(Brief) Below is a block of entries; repeat exactly the lines starting at the line that contains "K2CdGeCl6 (R3); GGA-PBEsol;" and ending at the line that contains "trigonal Be5CdTe6 (P31m);", both included.
:: Dataset extract ::
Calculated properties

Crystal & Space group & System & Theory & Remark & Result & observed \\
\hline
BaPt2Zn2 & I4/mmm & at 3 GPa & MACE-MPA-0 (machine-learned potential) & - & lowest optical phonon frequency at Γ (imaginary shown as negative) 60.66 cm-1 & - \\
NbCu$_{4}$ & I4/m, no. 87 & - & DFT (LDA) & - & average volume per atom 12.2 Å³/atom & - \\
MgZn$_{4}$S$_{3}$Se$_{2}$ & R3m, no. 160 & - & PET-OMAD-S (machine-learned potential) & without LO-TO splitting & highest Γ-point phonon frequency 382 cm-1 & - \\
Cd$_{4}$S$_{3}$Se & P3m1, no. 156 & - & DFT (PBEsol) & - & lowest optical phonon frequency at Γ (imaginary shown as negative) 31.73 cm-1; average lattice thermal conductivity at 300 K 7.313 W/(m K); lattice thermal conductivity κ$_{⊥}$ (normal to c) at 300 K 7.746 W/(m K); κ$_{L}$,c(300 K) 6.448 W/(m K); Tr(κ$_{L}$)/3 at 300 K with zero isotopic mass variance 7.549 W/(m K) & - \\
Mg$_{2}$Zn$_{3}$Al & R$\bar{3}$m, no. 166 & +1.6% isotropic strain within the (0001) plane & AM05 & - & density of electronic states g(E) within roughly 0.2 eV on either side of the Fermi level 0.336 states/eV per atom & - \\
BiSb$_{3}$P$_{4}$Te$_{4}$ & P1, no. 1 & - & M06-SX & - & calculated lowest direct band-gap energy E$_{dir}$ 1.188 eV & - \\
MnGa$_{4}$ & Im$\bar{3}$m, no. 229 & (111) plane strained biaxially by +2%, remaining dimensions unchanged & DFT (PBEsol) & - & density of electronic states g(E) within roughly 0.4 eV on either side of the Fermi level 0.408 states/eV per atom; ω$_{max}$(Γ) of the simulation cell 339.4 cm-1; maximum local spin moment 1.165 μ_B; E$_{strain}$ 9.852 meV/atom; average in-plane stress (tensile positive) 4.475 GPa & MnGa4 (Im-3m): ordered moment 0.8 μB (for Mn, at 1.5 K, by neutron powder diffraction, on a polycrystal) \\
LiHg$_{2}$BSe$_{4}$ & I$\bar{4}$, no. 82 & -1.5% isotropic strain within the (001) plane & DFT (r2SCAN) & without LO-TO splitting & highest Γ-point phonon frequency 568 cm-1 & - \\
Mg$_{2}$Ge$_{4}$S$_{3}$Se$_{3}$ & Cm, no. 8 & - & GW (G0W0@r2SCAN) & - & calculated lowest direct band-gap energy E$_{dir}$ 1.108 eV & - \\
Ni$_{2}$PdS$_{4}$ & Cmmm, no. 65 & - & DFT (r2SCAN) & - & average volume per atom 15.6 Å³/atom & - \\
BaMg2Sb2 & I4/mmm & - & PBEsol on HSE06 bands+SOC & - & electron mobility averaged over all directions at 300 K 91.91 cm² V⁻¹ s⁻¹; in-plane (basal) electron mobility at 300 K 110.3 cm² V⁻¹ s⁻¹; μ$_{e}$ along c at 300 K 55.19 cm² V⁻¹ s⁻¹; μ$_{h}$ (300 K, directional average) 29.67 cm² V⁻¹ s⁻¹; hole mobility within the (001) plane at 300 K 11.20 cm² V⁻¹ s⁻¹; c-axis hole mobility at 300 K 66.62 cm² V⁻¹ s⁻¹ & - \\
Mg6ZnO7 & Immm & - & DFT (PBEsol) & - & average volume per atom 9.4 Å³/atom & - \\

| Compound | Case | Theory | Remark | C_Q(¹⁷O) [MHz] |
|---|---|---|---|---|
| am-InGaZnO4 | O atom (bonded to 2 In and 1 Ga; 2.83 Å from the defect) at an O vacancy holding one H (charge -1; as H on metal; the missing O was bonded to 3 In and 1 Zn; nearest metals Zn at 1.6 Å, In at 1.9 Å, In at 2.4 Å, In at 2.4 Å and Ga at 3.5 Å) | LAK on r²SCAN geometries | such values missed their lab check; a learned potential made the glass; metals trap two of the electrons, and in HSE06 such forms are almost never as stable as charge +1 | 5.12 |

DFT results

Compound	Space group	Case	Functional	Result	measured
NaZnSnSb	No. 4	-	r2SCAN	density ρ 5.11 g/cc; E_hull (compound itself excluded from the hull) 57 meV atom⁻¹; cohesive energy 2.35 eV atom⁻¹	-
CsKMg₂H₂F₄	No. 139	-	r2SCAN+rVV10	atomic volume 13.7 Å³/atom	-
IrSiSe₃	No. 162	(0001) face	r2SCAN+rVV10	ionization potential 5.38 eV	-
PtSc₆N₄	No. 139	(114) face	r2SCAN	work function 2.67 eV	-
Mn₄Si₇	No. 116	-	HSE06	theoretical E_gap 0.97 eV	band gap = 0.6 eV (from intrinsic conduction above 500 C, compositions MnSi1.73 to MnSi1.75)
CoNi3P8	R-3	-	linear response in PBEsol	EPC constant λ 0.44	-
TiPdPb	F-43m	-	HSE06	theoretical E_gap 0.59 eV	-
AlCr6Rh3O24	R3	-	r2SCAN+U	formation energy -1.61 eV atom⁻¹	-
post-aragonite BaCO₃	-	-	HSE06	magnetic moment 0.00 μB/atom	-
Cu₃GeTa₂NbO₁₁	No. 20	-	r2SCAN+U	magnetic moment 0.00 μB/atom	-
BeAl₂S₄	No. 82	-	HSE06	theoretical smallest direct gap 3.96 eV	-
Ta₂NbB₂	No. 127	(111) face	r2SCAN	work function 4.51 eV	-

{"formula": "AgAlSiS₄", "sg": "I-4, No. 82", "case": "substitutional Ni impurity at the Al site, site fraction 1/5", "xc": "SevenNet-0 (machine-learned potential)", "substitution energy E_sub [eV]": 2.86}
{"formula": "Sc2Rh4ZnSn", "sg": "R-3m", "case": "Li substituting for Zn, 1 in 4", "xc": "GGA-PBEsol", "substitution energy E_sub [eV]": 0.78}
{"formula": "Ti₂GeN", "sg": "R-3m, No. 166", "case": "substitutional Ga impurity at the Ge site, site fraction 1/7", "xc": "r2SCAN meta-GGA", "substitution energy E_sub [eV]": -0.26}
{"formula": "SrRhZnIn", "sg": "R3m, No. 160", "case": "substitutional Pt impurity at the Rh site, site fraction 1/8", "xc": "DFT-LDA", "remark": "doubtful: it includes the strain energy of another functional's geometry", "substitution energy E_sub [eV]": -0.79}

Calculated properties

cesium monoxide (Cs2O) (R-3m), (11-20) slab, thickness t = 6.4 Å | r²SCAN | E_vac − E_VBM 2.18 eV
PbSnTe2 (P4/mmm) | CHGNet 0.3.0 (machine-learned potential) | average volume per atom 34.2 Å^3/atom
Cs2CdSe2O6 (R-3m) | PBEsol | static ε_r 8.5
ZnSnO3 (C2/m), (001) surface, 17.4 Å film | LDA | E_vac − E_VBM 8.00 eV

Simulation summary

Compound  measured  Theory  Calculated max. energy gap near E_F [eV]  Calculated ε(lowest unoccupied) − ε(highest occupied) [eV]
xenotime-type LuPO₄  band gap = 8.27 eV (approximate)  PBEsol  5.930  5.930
:::
:: Dataset extract ::
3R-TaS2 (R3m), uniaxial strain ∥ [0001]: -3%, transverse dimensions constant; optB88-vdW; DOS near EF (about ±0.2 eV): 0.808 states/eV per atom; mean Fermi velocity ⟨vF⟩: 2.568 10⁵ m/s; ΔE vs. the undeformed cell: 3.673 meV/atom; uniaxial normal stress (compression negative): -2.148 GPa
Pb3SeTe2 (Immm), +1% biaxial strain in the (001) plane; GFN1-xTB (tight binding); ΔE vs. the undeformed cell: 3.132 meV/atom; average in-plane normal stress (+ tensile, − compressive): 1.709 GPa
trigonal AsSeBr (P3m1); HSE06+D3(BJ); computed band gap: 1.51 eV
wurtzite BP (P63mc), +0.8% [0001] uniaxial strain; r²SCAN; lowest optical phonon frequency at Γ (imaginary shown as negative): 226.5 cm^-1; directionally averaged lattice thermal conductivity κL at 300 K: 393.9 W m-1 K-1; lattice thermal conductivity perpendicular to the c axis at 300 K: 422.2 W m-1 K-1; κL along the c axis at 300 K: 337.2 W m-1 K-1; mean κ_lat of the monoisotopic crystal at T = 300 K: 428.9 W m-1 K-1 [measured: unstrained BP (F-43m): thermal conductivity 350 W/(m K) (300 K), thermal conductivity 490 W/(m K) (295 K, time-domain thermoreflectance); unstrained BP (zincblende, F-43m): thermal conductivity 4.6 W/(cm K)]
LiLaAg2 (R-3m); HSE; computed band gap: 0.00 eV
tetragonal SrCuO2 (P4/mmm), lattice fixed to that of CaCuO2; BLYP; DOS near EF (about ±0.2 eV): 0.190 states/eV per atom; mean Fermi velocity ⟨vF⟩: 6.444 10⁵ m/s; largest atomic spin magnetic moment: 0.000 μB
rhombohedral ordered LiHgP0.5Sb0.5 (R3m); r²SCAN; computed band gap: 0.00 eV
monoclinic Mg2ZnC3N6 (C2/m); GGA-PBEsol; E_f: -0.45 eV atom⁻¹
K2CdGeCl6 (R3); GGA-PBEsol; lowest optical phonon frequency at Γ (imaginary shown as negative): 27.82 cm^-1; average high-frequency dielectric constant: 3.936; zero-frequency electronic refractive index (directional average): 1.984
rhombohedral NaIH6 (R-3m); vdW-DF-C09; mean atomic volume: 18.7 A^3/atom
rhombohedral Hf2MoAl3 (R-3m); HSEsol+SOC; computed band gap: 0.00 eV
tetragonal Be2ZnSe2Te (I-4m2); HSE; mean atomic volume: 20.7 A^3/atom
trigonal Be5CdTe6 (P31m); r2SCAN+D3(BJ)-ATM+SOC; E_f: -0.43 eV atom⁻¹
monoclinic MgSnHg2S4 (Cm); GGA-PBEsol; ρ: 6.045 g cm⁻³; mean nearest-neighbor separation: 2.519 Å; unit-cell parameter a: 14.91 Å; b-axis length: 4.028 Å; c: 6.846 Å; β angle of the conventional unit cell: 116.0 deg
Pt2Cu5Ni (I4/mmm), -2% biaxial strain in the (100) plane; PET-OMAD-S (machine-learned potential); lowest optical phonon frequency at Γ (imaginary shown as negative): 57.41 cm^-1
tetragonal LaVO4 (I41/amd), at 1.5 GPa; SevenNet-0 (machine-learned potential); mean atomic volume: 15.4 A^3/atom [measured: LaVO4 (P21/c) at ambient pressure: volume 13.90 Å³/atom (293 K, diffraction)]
:::
(Output of the exercise)
K2CdGeCl6 (R3); GGA-PBEsol; lowest optical phonon frequency at Γ (imaginary shown as negative): 27.82 cm^-1; average high-frequency dielectric constant: 3.936; zero-frequency electronic refractive index (directional average): 1.984
rhombohedral NaIH6 (R-3m); vdW-DF-C09; mean atomic volume: 18.7 A^3/atom
rhombohedral Hf2MoAl3 (R-3m); HSEsol+SOC; computed band gap: 0.00 eV
tetragonal Be2ZnSe2Te (I-4m2); HSE; mean atomic volume: 20.7 A^3/atom
trigonal Be5CdTe6 (P31m); r2SCAN+D3(BJ)-ATM+SOC; E_f: -0.43 eV atom⁻¹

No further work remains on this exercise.